In the centre of Birmingham the mooring time limits are soon to be altered for a trial period. The majority of moorings right in the centre are currently 2 days with a few 14 days and an ambiguous stretch which suggested it was both. After a consultation they will be trying out new 4 day moorings, Cambrian Wharf will be Leisure Moorings (so no visitors), the not so central moorings will all be 14 days. This all sounds rather good to us. Our visit this time will be for three days, some shade would be nice so that we’d not be cooking inside all day. We pulled in opposite The Roundhouse, a 14 day mooring and shade by 1:30pm.

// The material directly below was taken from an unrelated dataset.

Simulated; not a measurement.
{"formula": "Na2Pd2USe4", "space_group": "C2/m", "property": "altermagnetism and spin splitting", "method": {"name": "r²SCAN", "program": "dft", "known_error": "Its classing of a given order agreed with a second analysis for all 137 antiferromagnets in our tests, so it is as sure as the calculated order and structure."}, "notes": ["The values leave out spin–orbit coupling.", "The remaining notes are on the crystal's structure and ground state.", "A partly filled 5f shell has several states in r²SCAN, and a calculation can end in one that is up to 0.1 eV per atom above the lowest, with another gap and another ranking of the magnetic orders. In our tests, r²SCAN's volumes for metals with moments on uranium ran from 4% too small to 7% too large.", "The moments on uranium are the spins alone, without the orbital moment, which opposes the spin and is usually as large or larger. The real moments on uranium, and their order, may be quite different, and in many such metals they vanish.", "DFT can miss strong correlation in the 5f bands of uranium, so the real states at the Fermi level may be quite different.", "r²SCAN can give a metal moments that are too large, or that the real one lacks, and can choose the wrong order."], "values": {"is_altermagnet": false, "largest_spin_moment_within_a_sphere_μB": 1.61}, "structure": {"cell": {"a": 14.572, "b": 4.05, "c": 7.446, "beta": 111.99}, "sites": [["Na", "4i", 0.1335, 0, 0.5758], ["Pd", "4i", 0.3079, 0, 0.973], ["U", "2a", 0, 0, 0], ["Se", "4i", 0.2021, 0, 0.2276], ["Se", "4i", 0.4844, 0, 0.2519]], "relaxed_in": "r²SCAN", "starting_structure": "a calculated one from the Alexandria database"}, "ground_state": {"method": "r²SCAN", "program": "dft", "energy_above_hull_meV_per_atom": 76, "magnetic_order": "antiferromagnetic"}, "notes_on_the_results": {"notes": ["In the calculated order, spins are opposed in all of the U–U pairs at 4.05 Å. The real crystal's pattern can be another.", "It isn't an altermagnet, since a translation takes one spin's atoms to the other's, which makes the two spins' bands the same at every k-point. None of the orders that were searched is one."]}}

Lunch, then time to head off to the art shop Cass Art for some card. The walk got a touch confusing when I spotted that the hoardings in the city centre had moved yet again and now Victoria Square, the large area in front of the Art Gallery and Museum was cordoned of and being repaved. Thre was also a horse playing a keyboard. Just after I’d put my camera away it reached for a bottle of water and started to drink, a better photo opportunity missed.

Card, at last there is card!

I found my way to where I wanted to be and a rack of mountboard sat waiting. Time to find the least damaged sheets in the rack, I hate dinted corners! I also purchased some new drawing pens and a set of very fine paint brushes. The shades of green paint didn’t quite say rainforest to me or they were really quite expensive, I didn’t need them just yet so they can wait.

Few boats on the usual moorings

My walk back to Oleanna took me up the last few locks on the Farmers Bridge flight, one boat going down another moored on the lock landing one lock from the top. Cambrian Wharf was just about empty and only three boats sat outside the Sealife Centre, not one boat moored on Oozells Street Loop. Is there something we don’t know? Why is Birmingham soo empty of boats?

The view from Barajee

Today we’d reached Bumingham a day ahead of schedule, this is our forth destination met so we decided to head out for something to eat to celebrate. Everywhere with outside seating was bustling. We headed to Barajee the Indian Restaurant that straddles Broad Street Tunnel. With only being one chap eating we were given the best table in the house, overlooking Gas Street Basin. How different this whole area must have looked before it was opened up to the outside world and redeveloped. One gate used to open into Gas Street and most of the bridges near the Sealife Centre didn’t exist, neither did the Sea Life Centre or the Lego giraffe! We thought about Manchester Castlefield Basin, what a shame it doesn’t have a similar feel, open to visitors, places to moor, numerous cafes etc. It used to be better but now mooring there is hard for visitors.

3 locks, 14.1 miles, 2 rights, 2 lefts, 9 straight ons, 2 overs, 1 full water tank, 2 weed hatch visits, 1 new floor, 1 white set of treads, 1 clock, 2 sheets card, 6 brushes, 6 pens, 2 poppadums, 2 mains, 1 side, 2 rice, 2 glasses wine, 4th destination achieved, 1 resigned cat.